Alicia Alonso, Star of Cuba’s National Ballet, Dies at 98

Alicia Alonso, who overcame near-blindness to become a charismatic ballerina of unusual range and power, and who helped found what became, with Fidel Castro’s support, the National Ballet of Cuba, died on Thursday in Havana. She was 98.

The Cuban-born Ms. Alonso, who continued to dance into her 70s, was an admired star of American Ballet Theater and the Ballet Russe de Monte Carlo. In 1957, in the depths of the Cold War, she became the first ballerina from the Western Hemisphere to appear as a guest artist in the Soviet Union.

She was striking onstage, with strong features, wavy black hair and a grand manner that could burst into flamboyance during curtain calls. Offstage she was earthy and convivial.

When her eyes were at their worst, she was virtually unable to see her way onto the stage or off it. Partners whispered instructions to her as she moved, and she used the glare of stage lights to indicate the approximate locations of exits.

Ms. Alonso endured her disability stoically. “I can accept my blindness,” she said in 1971. “I don’t want my audience thinking that if I dance badly, it is because of my eyes. Or if I dance well, it is in spite of them. This is not how an artist should be.”

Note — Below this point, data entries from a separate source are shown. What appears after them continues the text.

{"formula": "Be4Zn8Te3O21", "sg": "Pca2_1", "xc": "ML-HSE06 hybrid DFT", "ΔH_f [eV atom⁻¹]": -1.6}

ML-r2SCAN meta-GGA predicts that Ga10Ag5Ir3Pd2 (R3m) has a states at the Fermi level of 0.292 per eV per atom.
ML-r2SCAN meta-GGA gives Lu1 O6 P2 Tl1 (P2$_{1}$) a distance to the next conduction band of 0.14 eV.
ML-r2SCAN meta-GGA predicts that La2Cu4P3 (I-4m2) has an elastic constant (C66) of 52.5 GPa.
ML-r²SCAN+rVV10 shifted to the HSE06 gap predicts that Cd1 Ge1 K2 Te4 (I$\bar{4}$2m) has an onset of direct absorption at 10 per μm of 2.37 eV.
ML-r²SCAN+rVV10 predicts that P42/mnm ZnF2(100) on I-42d CuAlSe2(110) has a shortest distance across of 1.74 Å.
ML-r2SCAN meta-GGA gives Ir3 Rb6 Si1 Sn8 (Amm2) a rms Fermi velocity of 3.33 ×10⁵ m/s.
ML-r²SCAN+SOC predicts that Ac1 Bi1 F8 K2 (Pmmm) has a valence spin splitting coefficient α of 0.0000 eV Å.
ML-r²SCAN+rVV10 gives Ba6In4GaPt3 (P-4m2) a reflectance (550 nm) of 49.0 %.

crystal & space group & theory & average sound velocity [km/s] \\
\hline
La₂Ag₇AsS₆ & P4̄ & ML-r²SCAN+rVV10 & 1.89 \\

Estimates, from a fitted model

Columns: ML-estimated linear thermal expansivity [10⁻⁶/K]; ML-estimated Debye characteristic temperature [kelvins]; ML-estimated formation enthalpy [eV per atom]
MnCoNiCr intermetallic, 15.1 460 -0.07
LuSc3GaBi3O12, 7.6 360 -2.64
BrCl, 50.4 130 -0.12
potassium calcium aluminum fluoride (K2CaAlF7), 19.7 410 -3.76
Li0.97Sr0.03, 44.3 290 0.00
AlAg3 intermetallic, 18.9 230 -0.09
Ge2Mn3Si, 15.5 480 -0.22
SbCrIO6, 9.0 400 -1.43
ytterbium cobalt lanthanum oxide (YbCoLa5O10), 10.5 370 -3.48
Ge0.3Sn0.7Sc6Te10, 14.5 230 -1.24
Ni2O7 (Pbam), 18.6 400 -0.43
Cr2Si3Zn3O12, 6.8 630 -2.59
Mg3.49Y0.01Sb1.8Bi0.2 (P-3m1, trigonal), 22.1 220 -0.47
VBiWO6, 8.1 350 -2.08
Sn3Pt intermetallic, 14.5 220 -0.39
Ti2Ag4AsO4F9, 17.9 230 -2.21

ML-r2SCAN+rVV10 gives Ba4Bi9La5 (space group P63/mcm) a Drude plasma frequency of 1.48 eV.
ML-r²SCAN predicts that Zr5Se4 (space group C2) has a Drude plasma frequency of 1.87 eV.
Estimates, from a fitted model

For each compound: ML-estimated characteristic Debye temperature [K]; ML-estimated linear thermal expansion coefficient [10⁻⁶ K⁻¹]; ML-estimated bulk modulus [GPa]
RbCuZrYb₃: 121 24.6 18.9
MgPPt: 272 12.3 132
Ir₇Pd₃: 390 7.6 295
SrGe₃Ni: 321 16.1 77
Mo₅SiC₂: 503 7.1 285
F₂: 157 44.1 4.01
LuGaGe: 276 14.5 84
Zr₄DyP₂: 337 9.5 119
LaZrScNbPd: 216 9.9 79
AlCdSnP₃: 335 5.1 74
tetragonal YSi₂Au₁.₆Mn₀.₄ [I4/mmm]: 301 12.4 125
CsLi2FeBr5: 151 29.0 15.6
Ta₂Cu₀.₀₃₄Au₀.₈₁₆Se₄: 175 11.2 69
Fe₀.₆₇Co₀.₃₃Sb₂S₄: 244 13.8 38.5
LuNi₄Au: 312 12.1 165
YTa2PtC: 297 7.4 197
KBeSb: 281 20.7 31.2
K₄AlCo₃Sn₁₀: 200 22.2 36.1
YAs₂Ru₂: 317 13.8 118
LaSiPd: 243 11.4 106
Ba₄B₂₀Mg₃: 684 7.0 118
Te₂Pd₀.₄Au₀.₆: 181 13.4 49.7
Sn0.65In0.35Te: 187 20.8 37.0
CaMgCu: 293 20.9 41.0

Neural-network predictions for materials that may not exist

Rb4Na2Li6V3O21 [P-1], (03-1) surface by ML-DFT (r2SCAN) → adsorption energy of N by r2SCAN 1.29 eV
CuIn5CsAsS11 (10-1) [C2] by an ML model of the study of adsorption in HSE06+D4 (starting from r2SCAN's structures) → adsorption energy of H by HSE06+D4 -0.58 eV
AlGa3Mg3 (131) [C2/m] by ML-RPBE → adsorption energy of OH by RPBE -1.18 eV
NiLi (0001) [R-3m] by ML-DFT (r2SCAN) → adsorption energy of NH3 by r2SCAN -0.66 eV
Estimates, from a fitted model

# ML-estimated heat conductivity [W/(m K)]; ML-estimated bulk modulus [GPa]; ML-estimated highest phonon frequency [cm-1]; ML-estimated energy of formation [eV/atom]; ML-estimated Debye temperature Θ_D [kelvin]
Hf3Co3Sb4 = 4.66, 131, 260, -0.62, 330
SrAlAgS3 = 0.82, 53, 440, -1.46, 280
CaMgGeO4 = 3.68, 97, 800, -2.81, 530
PRhO3 = 10.6, 49.1, 1100, -1.75, 340
scandium(III) selenide = 2.88, 56, 280, -1.91, 300
P21/c NdAs5O14 = 2.94, 68, 1000, -1.79, 390
Pb0.09Sn0.91S = 0.81, 35.1, 270, -0.49, 220
OFeSb = 5.1, 116, 500, -0.91, 420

Au (001)–NiGe (111) interface / ML-r2SCAN+rVV10 (remark: this method failed a lab check) / W<sub>sep</sub> 2.3 J m⁻²
Ta (110)–BaO-terminated BaTiO<sub>3</sub> (001) interface / ML-r2SCAN+rVV10 (remark: this method failed a lab check) / W<sub>sep</sub> 1.2 J m⁻²
Cr(110) on NaTaO3(010) (orthorhombic perovskite structure) / ML-r2SCAN+rVV10 (remark: this method failed a lab check) / W<sub>sep</sub> 0.9 J m⁻²
Ru (0001)–NaTaO<sub>3</sub> (001) interface / ML-r2SCAN+rVV10 (remark: this method failed a lab check) / W<sub>sep</sub> 1.3 J m⁻²
Zn(0001) on TaC(001) (rock salt structure) / ML-r2SCAN+rVV10 (remark: this method failed a lab check) / W<sub>sep</sub> 1.3 J m⁻²
Mo (110)–Pb-terminated PbTiO<sub>3</sub> (100) interface / ML-r2SCAN+rVV10 (remark: this method failed a lab check) / W<sub>sep</sub> 1.3 J m⁻²
Tl (0001)–YSi (111) interface / ML-r2SCAN+rVV10 (remark: this method failed a lab check) / W<sub>sep</sub> 1.1 J m⁻²
CuAu(101) on Mo-ended Mo3Si(110) (A15 structure) / ML-r2SCAN+rVV10 (remark: this method failed a lab check) / W<sub>sep</sub> 3.5 J m⁻²
Ti (0001)–Ta<sub>2</sub>C (0001) interface / ML-r2SCAN+rVV10 (remark: this method failed a lab check) / W<sub>sep</sub> 5.1 J m⁻²
Ti (0001)–TaN-terminated Ta<sub>2</sub>N (11−21) interface / ML-r2SCAN+rVV10 (remark: this method failed a lab check) / W<sub>sep</sub> 4.6 J m⁻²
In (101)–Al-terminated Ti<sub>2</sub>AlN (0001) interface / ML-r2SCAN+rVV10 (remark: this method failed a lab check) / W<sub>sep</sub> 1.5 J m⁻²
Ir (111)–corundum-structured In<sub>2</sub>O<sub>3</sub> (11−20) interface / ML-r2SCAN+rVV10 (remark: this method failed a lab check) / W<sub>sep</sub> 1.8 J m⁻²
Os (0001)–ThO<sub>2</sub> (111) interface / ML-r2SCAN+rVV10 (remark: this method failed a lab check) / W<sub>sep</sub> 1.3 J m⁻²
Ba (110)–TiAl-terminated Ti<sub>3</sub>AlC (001) interface / ML-r2SCAN+rVV10 (remark: this method failed a lab check) / W<sub>sep</sub> 1.4 J m⁻²
Pt (001)–Al-terminated Ti<sub>2</sub>AlN (0001) interface / ML-r2SCAN+rVV10 (remark: this method failed a lab check) / W<sub>sep</sub> 5.4 J m⁻²
Al3Sc(111) on ZrO2-ended BaZrO3(001) (cubic perovskite structure) / ML-r2SCAN+rVV10 (remark: this method failed a lab check) / W<sub>sep</sub> 1.1 J m⁻²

With her husband, the dancer Fernando Alonso, she founded the Ballet Alicia Alonso in 1948. (The dancer and choreographer Alberto Alonso  Fernando’s brother, joined them shortly thereafter.) Two years later, they created the Alicia Alonso Academy of Ballet.

Both the troupe and the school eventually struggled financially, and in 1956 they were forced to close. Ms. Alonso continued to dance, however, and the next year made her historic guest appearance in the Soviet Union.

Her company was revived after Castro’s leftist government took power in 1959. Seeking to make the arts accessible to all in Cuba, he began funneling an estimated $200,000 to the Alonso troupe, which was renamed the National Ballet of Cuba and placed under Ms. Alonso’s direction.

When she danced with the renowned Igor Youskevitch, audiences cheered one of the great partnerships of 20th-century ballet. What made her carieer all the more remarkable were her chronic vision problems.

In 1942, when she was a young dancer with Ballet Theater, as American Ballet Theater was originally known, she suffered a detached retina that required three operations to correct and a convalescence that lasted more than a year. Largely bedridden, her eyes bandaged, she was forbidden to laugh, cry or even move her head. But she refused to let go of dance. Though nearly immobile, she had teachers come to her bedside to coach her in “Giselle.” She would rehearse the steps mentally by moving her fingers.